Mary Ada Bothwell

(Mary) Ada Bothwell was my great-grandmother Violet Elizabeth Myers’s first cousin. Ada’s mother, Mary C. Myers, was sister to Violet’s father, Alfred Palmer Myers.

Their parents were Jacob Myers and Eleanor Gorham. Jacob was born Jacob Miars, but switched to using the more common spelling sometime in the 1860s. Mary was born in Ohio, and Alfred was born after the family had moved west to Berrien County, Michigan. The family would migrate again, next to Clay City, Illinois. Clay City was a railroad hub and a busy market town in the second half of the 19th century. Their father Jacob became a market gardener.

The home of Jacob and Elenor Myers family in Clay City, Illinois
Alfred Palmer Myers’ elementary school in Clay City, Illinois. I wonder if Ada attended here as well?

Alfred Palmer followed his parents when they moved again, this time south to Texas.

Mary remained in Clay City because she had married Henry Bothwell, a local postmaster. Five sons and two daughters were born to them, including Ada, but two of the baby boys died soon after birth.

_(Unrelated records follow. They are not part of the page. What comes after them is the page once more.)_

DFT results

Sn_Al in alpha-alumina (charge +1, no free-carrier scattering, 1e20 defects/cm³, averaged over directions) was studied in PBEsol (partly with r2SCAN force constants) + T-matrix and Boltzmann transport (remark: the same calculation in r2SCAN missed its lab check on dopants that give free carriers), where its κ_lat at room temperature with the defects modeled as pure mass disorder equals 28.1 W/m-K.
A Zn atom (bonded to 4 O; 3.66 Å from the defect) at interstitial H (charge -1; as a hydroxyl; nearest metals Zn at 2.1 Å, Ga at 2.4 Å, In at 2.5 Å, Zn at 2.6 Å and Zn at 2.7 Å) in amorphous InGaZnO4 was studied in LAK on r2SCAN geometries (remark: such values missed their lab check; a learned potential made the glass; metals trap two of the electrons, and in HSE06 such forms are almost never as stable as charge +1; includes a lasting rearrangement of the glass; the sign means little, as η is near 1), where its C_Q (e²qQ/h) of ⁶⁷Zn equals -17.7 MHz.
An O atom (bonded to 2 Ga and 1 Zn; 2.65 Å from the defect) at interstitial H (charge -1; as H on metal; nearest metals Ga at 1.6 Å, Ga at 2.1 Å, Ga at 2.9 Å, Zn at 3.1 Å and Zn at 3.2 Å) in amorphous Ga-Zn oxide (Ga:Zn = 2:1) was studied in r2SCAN meta-GGA (remark: not checked against measurements; a learned potential made the glass; usually not the lowest form at this charge; includes a lasting rearrangement of the glass; without the cell's charged background, about 0.2 eV higher per unit of positive charge; with the core hole its sign may differ), where its O 1s BE shift (initial state only) vs. mean O BE of the defect-free film equals -0.04 eV and its O 1s BE shift (initial state only, same atom, defective minus pristine) equals 0.00 eV.
Within ωB97M-V//ωB97X-D3(BJ), the reactant complex of the gas-phase ligand exchange CoCp2 + AlCl3 → CoCpCl + AlCpCl2 (doublet) (remark: not checked against measurements) is found to have a relative enthalpy at 298 K (vs. separated reactants) of -84.2 kJ/mol.
Within HSE06 hybrid DFT, wurtzite GaN alloyed with Mg and Ta at 4.17% and 2.08% of the cation sites, respectively (stress-free, one quasi-random Ga45Mg2TaN48 cell, single domain) (remark: the same calculation in r2SCAN+rVV10 missed its lab check) is found to have a piezoelectric strain constant d33 of 3.0 pm/V, a piezoelectric strain constant d31 of -1.5 pm/V, a piezoelectric strain constant d15 of -3.0 pm/V and a thin-film piezoelectric coefficient d33,f along c, substrate-clamped of 2.22 pm/V.
the manganese–mercury neutral-atom pair in isolation (lowest electronic state found, relative to the separate atoms) was studied in scalar-relativistic LDA (remark: not checked against measurements), where its interaction potential at an internuclear distance of 1.3 Å equals 48.00 eV, its interaction potential at an internuclear distance of 1.4 Å equals 32.35 eV, its interaction potential at an internuclear distance of 1.5 Å equals 21.68 eV, its interaction potential at an internuclear distance of 1.6 Å equals 14.42 eV, its interaction potential at an internuclear distance of 1.8 Å equals 6.031 eV and its interaction potential at an internuclear distance of 2 Å equals 2.269 eV.
Within DFT (PBEsol), the asymmetric 48.6° grain boundary (2 -5 0)/(-14 -1 8) (Σ87) in bcc Mo (remark: not checked against measurements) is found to have a γ_GB of 2.25 J m⁻².
Mg_i in ferroelectric orthorhombic hafnium oxide was studied in r2SCAN with HSE06 band edges + a polaron self-interaction correction (remark: the carriers may be the host's own; a lower state may be missing; a charge may not be stable; the host's gap may be too narrow; the carriers probably lie mostly on the host's atoms), where its trap level E_t − E_v (+/2+) equals 4.86 eV, its trap depth E_c − E_t (+/2+) equals 1.22 eV, its trap level E_t − E_v (0/+) equals 4.96 eV and its trap depth E_c − E_t (0/+) equals 1.13 eV.
The reaction NH3(g) → NH2* + H* (dissociative adsorption; NH2 goes to the Al atom and H to the N atom) at two bonded surface atoms (bare Al and bare N) on clean AlN(10-10) surface (1.23 nm² cell) was studied in RPBE//r2SCAN+rVV10 (remark: r2SCAN+rVV10 missed its lab check on barriers), where its surface reaction barrier from the adsorbed reactant, E_act equals 0.73 eV, its E_TS relative to separated reactants equals -0.65 eV and its backward reaction barrier equals 1.29 eV.
Within DFT (PBEsol), RP-phase Sr3Ti2O7 ((001) film clamped to the lattice of SrVO3, space group Ccce) (remark: not checked against measurements) is found to have a strain energy E_strain relative to the zero-stress cell of 114.5 meV per formula unit, an average in-plane stress (tensile positive) of -5.8 GPa and an in-plane biaxial strain (tensile positive) of -1.95 %.
Within HSE06//r2SCAN+rVV10, the reaction NH2(surface) + HBr(g) → Br(surface) + NH3(g) on rearranged configuration of a-Si3N4 with surface NH2 and NH after Br-for-NH2 substitution at 1.7 nm⁻² (1.16 nm² cell) (remark: not checked against measurements; its edge-sharing tetrahedra may be unusually reactive; one patch of a glass that a learned potential made) is found to have an integral reaction energy at this coverage, averaged from zero coverage of -0.40 eV and a mean energy change of the reaction on going from 0.9 nm⁻² to this coverage of -0.33 eV.
Within RPBE + a wind-force scattering model, the hop of a single Co impurity into an adjacent Ru vacancy in Ru (ruthenium) (P6_3/mmc) (2.7 Å jump with fractional vector 1, 1, 0) (remark: the same calculation in r2SCAN missed its lab check; the functionals differ widely; its sign is often wrong in transition metals) is found to have an electron-wind coefficient K = Z*_wind ρ for current along the jump (negative for a push along the electron flow) of 74 μΩ cm.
Computed values

We ran optB88-vdW//rev-vdW-DF2 on CCCCC(ads) → CCC(ads) + C2(ads) on δ-Ni₂Si(100) with Ni termination, axes b < a < c (remark: not checked against measurements) and found that its ΔE_rxn (species adsorbed separately) is 0.52 eV.

When the band of the skeletal bend at N bonded to two C and Mo (mixed with the skeletal bend at Mo bonded to three N and O; one mode per cell) at the reacting site after the step O-H* + Mo(NtBu)2(NMe2)2 → O-Mo(NtBu)2(NMe2)* + HNMe2 on α-cristobalite SiO2(101) with 4.9 single silanols per nm² (1.6 nm² cell) is calculated with r2SCAN+rVV10 (remark: not checked against measurements; the product may have lower forms), the infrared intensity per cell for polarization perpendicular to the surface is 0.1 km/mol.

When B on Hf's site in monoclinic HfO2 (P21/c) (net spin 1 μB at charge 0 and 0 μB at charge -1) is calculated with DFT-HSE06 (remark: it has rearranged away from the named sites; such barriers missed their lab check, and real ones can be far lower), the classical electron trapping barrier from configuration-coordinate potential energy curves, defect charge 0 before capture is 1.49 eV.

When the gas-phase dissociation allyl → CH2CHCH + H (parent molecule: allyl radical) is calculated with CCSD(T)//ωB97X-D3(BJ) (remark: not checked against measurements), the bond dissociation energy (BDE) at 0 K is 4.66 eV.

We ran ωB97M-V/SMD//B3LYP-D4 on the aqueous cleavage of the Ge-O bond of Ge(OH)3-OGe(OH)3 (a cluster model of GeO2) by HO2⁻ (keeping its O-O bond) (3 further explicit waters, etchant at 1 mol/L, associative path) (remark: this method missed its lab check) and found that its Gibbs free energy of activation ΔG‡ at 25 °C for the greatest climb from the reactants or any previously reached minimum is 46.1 kJ mol⁻¹ and its log10 of the pseudo-first-order Eyring rate constant per bond in s⁻¹ at 25 °C and 1 mol/L etchant is 4.7.

We ran DFT-r2SCAN on a V_O+2H complex in a-InZnO (In:Zn = 1:5) (mean over sites, Fermi level at the conduction band minimum, against ½O2 and ½H2) (remark: a learned potential made the glass; not checked against measurements) and found that its formation energy in charge state +2 is 2.04 eV and its formation energy in charge state 0 is 3.49 eV.

We ran scalar-relativistic CCSD(T) on a free pair of neutral indium and lanthanum atoms (lowest electronic state found, relative to the separate atoms) (remark: not checked against measurements) and found that its pair potential V(r) at r = 1.6 Å is 30.60 eV, its pair potential V(r) at r = 1.8 Å is 14.56 eV, its pair potential V(r) at r = 2 Å is 6.462 eV, its pair potential V(r) at r = 2.2 Å is 2.414 eV, its pair potential V(r) at r = 2.4 Å is 0.482 eV and its pair potential V(r) at r = 2.6 Å is -0.528 eV.

We ran r2SCAN+rVV10//rev-vdW-DF2 on C₂H₅* + O* → C₂H₄* + OH* on Cu(111) (remark: the same calculation in rev-vdW-DF2 missed its lab check) and found that its ETS − EIS, with the reactants adsorbed separately as the initial state is 0.77 eV.

When the reaction O-H* + HfCp(OMe)3 → O-Hf(C5H5)(OMe)2* + MeOH (HfCp(OMe)3 = (cyclopentadienyl)trimethoxohafnium) on OH-terminated amorphous Ta₂O₅ (4.7 OH nm⁻²) (1.27 nm² cell, gas at 10 Pa) is calculated with transition-state theory on HSE06-D3(BJ)//r2SCAN+rVV10 (remark: r2SCAN+rVV10 missed its lab check on sticking probabilities; includes a rearrangement of the surface; one patch of a glass that a learned potential made; the slab has a lower form; with estimated vibrations), the log₁₀ of the net reaction rate per surface site (s⁻¹) at 150 °C, side reactions ignored is 4.1, the log₁₀ of the net reaction rate per surface site (s⁻¹) at 250 °C, side reactions ignored is 4.1, the log₁₀ of the net reaction rate per surface site (s⁻¹) at 350 °C, side reactions ignored is 4.1 and the log₁₀ of the net reaction rate per surface site (s⁻¹) at 450 °C, side reactions ignored is 4.0.

When H transfer from adsorbed H₂O to adsorbed acac, giving Hacac* + OH*, on Ru(0001) (Hacac: acetylacetone (enol), acac: acetylacetonate) is calculated with optB88-vdW//rev-vdW-DF2 (remark: the same calculation in rev-vdW-DF2 missed its lab check), the ETS − EIS, with the reactants adsorbed separately as the initial state is 0.16 eV.

We ran r2SCAN ΔSCF on r2SCAN+rVV10 geometries on a surface O atom (bonded to 3 Mo, and to Si of the adsorbate; 0.3 Å above the adsorbate-free surface's top heavy atom) beside reacted SiH2Cl2 (split into ClH2Si (on O) and Cl (on Mo)) on Mo(110)-(2×1) with 0.5 ML of O in threefold hollow sites (coverage 0.89 per nm²) (remark: its lab check passed, but had no case like this; other products may be lower) and found that its Fermi-referenced O 1s XPS binding energy calibrated to a single measured peak is 531.82 eV.

We ran DFT-r2SCAN on an Oᵢ-Sn_{In} pair in bixbyite indium oxide (charge +1, on the In site with 6 O at 2.13 to 2.23 Å) (remark: such values missed their lab check, which had only other elements) and found that its ΔEB(In 3d) w.r.t. perfect bulk (initial-state approx., 1 atom, 3.1 Å from defect center) is 0.47 eV, its ΔEB(In 3d) w.r.t. perfect bulk (initial-state approx., 1 atom, 3.2 Å from defect center) is 0.27 eV, its ΔEB(In 3d) w.r.t. perfect bulk (initial-state approx., 1 atom, 3.3 Å from defect center) is 0.42 eV, its ΔEB(In 3d) w.r.t. perfect bulk (initial-state approx., 1 atom, 3.4 Å from defect center) is 0.45 eV, its ΔEB(In 3d) w.r.t. perfect bulk (initial-state approx., 1 atom, 3.5 Å from defect center) is 0.40 eV and its ΔEB(In 3d) w.r.t. perfect bulk (initial-state approx., 1 atom, 4.0 Å from defect center) is 0.51 eV.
DFT results

crystal & symmetry & case & method & remark & result & measured \\
\hline
ZrSe$_2$Br$_2$ & C2/m & (001) biaxial strain, ε = -1.2% & r2SCAN+D3(BJ) & - & frequency of the lowest Γ-point optical mode (negative values denote imaginary frequencies) 56.51 cm⁻¹ & - \\
TaWSe2Te2 & P3m1 & -1% biaxial strain in the (0001) plane & rVV10 & - & D(E) averaged from about 0.2 eV below to about 0.2 eV above E$_F$ 0.533 states/eV per atom; E(ε) − E(0) 2.575 meV atom⁻¹; average in-plane stress (σ$_{xx}$ + σ$_{yy}$)/2 (tensile > 0) -1.653 GPa & - \\
Li$_4$SrAs$_2$ & R$\bar{3}$m & - & MACE-MPA-0 (machine-learned potential) & - & B$_0$ 39 GPa & - \\
TiNbSe$_4$ & P2/m & (001) biaxial strain, ε = +2% & HSE06+D3(BJ) & - & D(E) averaged from about 0.2 eV below to about 0.2 eV above E$_F$ 0.355 states/eV per atom; E(ε) − E(0) 7.669 meV atom⁻¹; average in-plane stress (σ$_{xx}$ + σ$_{yy}$)/2 (tensile > 0) 3.075 GPa & - \\
molybdenum monocarbide & Cmcm & at 12 GPa & r2SCAN meta-GGA & - & lattice parameter along the a axis 2.994 Å; b 9.477 Å; c-axis lattice parameter 2.966 Å; ρ 8.521 g/cm^3; avg. NN distance r$_{NN}$ 2.112 Å; shortest Mo nearest-neighbour distance 2.112 Å & MoC (hexagonal close-packed) at ambient pressure: density = 8.88 g/cm³ (theoretical density) \\
ZrAuCl$_6$ & P$\bar{1}$ & (010) biaxial strain, ε$_∥$ = -3%, ε$_⊥$ = 0 & r2SCAN+D3(BJ) & without LO-TO splitting & highest phonon wavenumber at q = 0 (without LO–TO splitting) 355 cm⁻¹ & - \\
GaAlBAs$_3$ & Imm2 & - & r2SCAN meta-GGA & - & hole effective mass (harmonic mean over directions) 0.199 m0 & - \\
BaSr$_2$Y & P4/mmm & - & HSE03 & - & calculated E$_{gap}$ 0.00 eV & - \\
molybdenum mononitride & P6$_3$/mmc & (11$\bar{2}$0) biaxial strain, ε = +1.2% & r2SCAN meta-GGA & - & volume 10.2 Å³/atom & unstrained MoN (P63mc): volume = 10.01 Å³/atom (diffraction) \\
NiCu5Sn2 & Amm2 & on the lattice of AgCu5Sn2 & HSE06 hybrid DFT & doubtful & D(E) averaged from about 0.2 eV below to about 0.2 eV above E$_F$ 0.293 states/eV per atom & - \\
ordered BeSiP$_{1.5}$Sb$_{0.5}$ & C2 & - & DFT (PBEsol) & - & ΔE$_f$ -0.22 eV/atom & - \\
CsCl$_3$ & R$\bar{3}$m & - & r2SCAN+rVV10+SOC & - & volume 30.6 Å³/atom & - \\
potassium tantalate & Pm$\bar{3}$m & relaxed from Pm-3m & PET-OMAD-S (machine-learned potential) & without LO-TO splitting & highest phonon wavenumber at q = 0 (without LO–TO splitting) 525 cm⁻¹ & highest zone-centre phonon = 838 cm⁻¹ (cubic perovskite, 295 K, infrared reflectance) \\
Ta$_3$V$_2$CN$_4$ & P3m1 & - & DFT (PBEsol) & - & D(E) averaged from about 0.2 eV below to about 0.2 eV above E$_F$ 0.354 states/eV per atom; G$_{VRH}$ 231.4 GPa; modulus of elasticity (Hill average) 565.6 GPa; C11 621.4 GPa; C12 200.7 GPa; C13 142.8 GPa & - \\
ordered Ga$_{0.2}$Al$_{0.8}$P$_{0.4}$As$_{0.6}$ & Imm2 & - & DFT-LDA & - & hole effective mass (harmonic mean over directions) 0.266 m0 & - \\
Cs$_2$ScAlTe$_4$ & C2 & - & GAM & doubtful: it includes the strain energy of another functional's geometry & ΔE$_f$ -0.73 eV/atom & - \\
ε-Au$_3$In & - & uniaxial strain ε = -2% along [001] & r2SCAN meta-GGA & - & volume 18.4 Å³/atom & unstrained Au3In (Pmmn): volume = 17.98 Å³/atom (diffraction) \\
Ca$_3$SSe$_2$ & Immm & - & DFT (PBEsol) & - & calculated E$_{gap}$ 1.91 eV & - \\
Ag$_2$HgGeTe$_4$ & I$\bar{4}$ & - & r2SCAN meta-GGA & - & frequency of the lowest Γ-point optical mode (negative values denote imaginary frequencies) 20.19 cm⁻¹ & - \\
VCo$_2$ & Immm & - & DFT (PBEsol) & - & B$_0$ 241 GPa & - \\
VWCN & P3m1 & uniaxial strain ε = +1.6% along [11$\bar{2}$0] & OFR2 & - & calculated E$_{gap}$ 0.00 eV & - \\
Pb4CdS3Se2 & I4mm & - & r2SCAN meta-GGA & - & frequency of the lowest Γ-point optical mode (negative values denote imaginary frequencies) -25.41 cm⁻¹ & - \\
Ti & P6/mmm & +0.75% uniaxial strain along [0001] & DFT-LDA & without LO-TO splitting & highest phonon wavenumber at q = 0 (without LO–TO splitting) 218 cm⁻¹ & - \\
1T-hafnium disulfide & P$\bar{3}$m1 & at 4 GPa & r2SCAN+D3(BJ) & - & lattice parameter along the a axis 3.565 Å; c-axis lattice parameter 5.545 Å; ρ 6.599 g/cm^3; avg. NN distance r$_{NN}$ 2.513 Å; shortest S nearest-neighbour distance 2.513 Å; longest S–X distance (X = first-shell neighbor) 2.513 Å & HfS2 (C6, P-3m1) at ambient pressure: a = 3.622, c = 5.88 Å; HfS2 (hexagonal, P-3m1) at ambient pressure: density = 6 g/cm³ \\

Ada, nicknamed “Bunny” and her squirrel
Ada gazes into a fish bowl

Ada attended school and became a high school teacher. At first teaching in Clay City, she moved north after the death of her father. While teaching at Oak Park High School, near Chicago, she met a fellow teacher who would become her life partner, Theresa Pressl.

Ada and Theresa travelled to Europe several times in the 1930s. The travel seems to have been with school groups during the summer vacations.

After their retirement, Ada and Theresa moved to Asheville, North Carolina, where they lived until they died. Theresa lived 30 years longer than Ada. Both were buried in family plots, Ada in Illinois and Theresa in New England.